China’s accumulation of debt from record borrowing has prompted some analysts to draw comparisons with Japan before its “lost decade” of economic stagnation and with Asian nations tipped into crisis in the late 1990s. Debt in China was equivalent to 251 percent of gross domestic
product, according to a June estimate from Standard Chartered Plc.
The Shanghai Composite Index (SHCOMP) fell 2.2 percent as of 1:48 p.m. local time today, leaving the benchmark down 0.7 percent this year after surging more than 50 percent last year.
People with more positive views on China “believe that the country can grow its way out of the problem, but mathematically that’s impossible when something is twice as big as something else and growing twice as fast,” Chu said.
China’s economy may expand 7 percent this year, down from an estimated 7.4 percent last year, according to median forecasts in Bloomberg News surveys.
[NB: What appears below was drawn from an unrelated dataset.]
0.34 eV, and 0.43 eV in a change between two junctions, which beats predicting no change (0.73 eV) only through one of the five. Two barriers calculated as 1.1 eV were measured as 0.16 and 0.30 eV, and one calculated as −0.54 eV as 0.15 eV. HSE06, which hadn't been chosen beforehand, did better on the same five, with 0.37 eV in a value and 0.16 eV in a change. The barrier for electrons did worse than predicting no change, with a mean error of 1.2 eV on six junctions, whose values were derived from valence offsets and gaps, or from tunnelling fits that their authors call underestimates (Kim et al., 2017 and 2019; Cho et al., 2021). Alloys and the gaps are unchecked.", "properties": {"barrier for holes": {"bar": "missed, with too few cases, an error in a change of 0.43 eV, against a bar of 0.35 and 0.73 for predicting no change, and an error in a value of 0.58 eV, against a bar of 0.17", "least_change_taken_as_resolved": "0.75 eV"}}, "failed": {"barrier for electrons": "an error in a change of 0.83 eV, against a bar of 0.13 and 0.27 for predicting no change"}}, "warnings": "An alloy is one small ordered cell, the interfaces are undoped, and the atoms don't vibrate. Whether a layer could be grown, or would relax its strain, separate or take another structure, is untested. Each bulk layer keeps a centre of inversion, so a ferroelectric is calculated unpolarised. The superlattice's free planes can polarise. In five junctions with a titanate, barring their moves in the plane changed the r²SCAN line-up by up to 0.05 eV. Relaxed in the DFT code's r²SCAN, eleven alloys' lattice constants lay from 0.1% below to 0.8% above the interpolated ones, so an alloy's strains can be out by that much. Two B cations in equal amounts are in rock-salt order, whose gap may be far from a random alloy's. The layers share an AO plane at one interface and a BO₂ plane at the other, and the barriers are the mean of the two. Those planes leave no charge even where the cations' valences differ, so any electron gas is left out.", "definitions": "The barrier for electrons is the second layer's conduction edge less the first's, and that for holes is the first's valence edge less the second's. Of the four methods, the last is the result, and the only one that the check against measurements speaks of. The substrate only sets the lattice in the plane. Strain is positive under tension, against a lattice that in an alloy is interpolated linearly between calculated ones.", "barriers_from_the_first_layer_into_the_second_eV": {"r²SCAN": {"electrons": 0.836, "holes": -0.299}, "HSE06": {"electrons": 0.613, "holes": -0.588}, "dielectric-dependent hybrid": {"electrons": 0.662, "holes": -0.473}, "that hybrid with spin–orbit coupling": {"electrons": 0.33, "holes": -0.462}}, "calculated_alignment": "staggered (type II)", "layers": [{"material": "BaTiO₃", "is_an_ordered_model_of_an_alloy": false, "strains_along_the_cell_vectors_in_the_plane_percent": [0.0, 0.0],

The nominal growth rate may be 7.75 percent, slumping from as high as 20 percent during the past decade, Chu said.

Financial Rescues

Asked about the prospect of financial rescues, Chu said that the government has the capacity and the willingness to provide support; “the issue really comes down to how messy it gets.”
Albert Edwards, global strategist at Societe Generale SA, said in 2013 Chu was “a heroine” and “deserves a medal of honor for her stark warnings about the Chinese credit bubble.” She left Fitch in January last year.
Chu’s warnings that the nation’s debt could lead to a crisis preceded Fitch’s downgrade of China’s long-term local-currency debt rating in April 2013, the first cut by one of the top three rating companies in 14 years.